WORK TO COMPLETE: The entries that follow need to be retyped verbatim.

MATERIAL FOR THE TASK:
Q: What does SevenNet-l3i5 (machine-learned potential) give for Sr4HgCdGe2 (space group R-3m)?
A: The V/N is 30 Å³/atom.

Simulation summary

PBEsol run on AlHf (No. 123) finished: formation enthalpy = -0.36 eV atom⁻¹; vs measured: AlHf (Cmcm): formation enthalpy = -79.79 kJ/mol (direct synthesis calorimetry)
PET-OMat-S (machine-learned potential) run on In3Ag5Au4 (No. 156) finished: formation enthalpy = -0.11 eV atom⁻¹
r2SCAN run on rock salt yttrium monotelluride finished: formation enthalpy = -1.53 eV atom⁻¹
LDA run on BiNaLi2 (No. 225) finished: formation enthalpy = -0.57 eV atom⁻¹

COMPLETED TASK:
Q: What does SevenNet-l3i5 (machine-learned potential) give for Sr4HgCdGe2 (space group R-3m)?
A: The V/N is 30 Å³/atom.

Simulation summary

PBEsol run on AlHf (No. 123) finished: formation enthalpy = -0.36 eV atom⁻¹; vs measured: AlHf (Cmcm): formation enthalpy = -79.79 kJ/mol (direct synthesis calorimetry)
PET-OMat-S (machine-learned potential) run on In3Ag5Au4 (No. 156) finished: formation enthalpy = -0.11 eV atom⁻¹
r2SCAN run on rock salt yttrium monotelluride finished: formation enthalpy = -1.53 eV atom⁻¹
LDA run on BiNaLi2 (No. 225) finished: formation enthalpy = -0.57 eV atom⁻¹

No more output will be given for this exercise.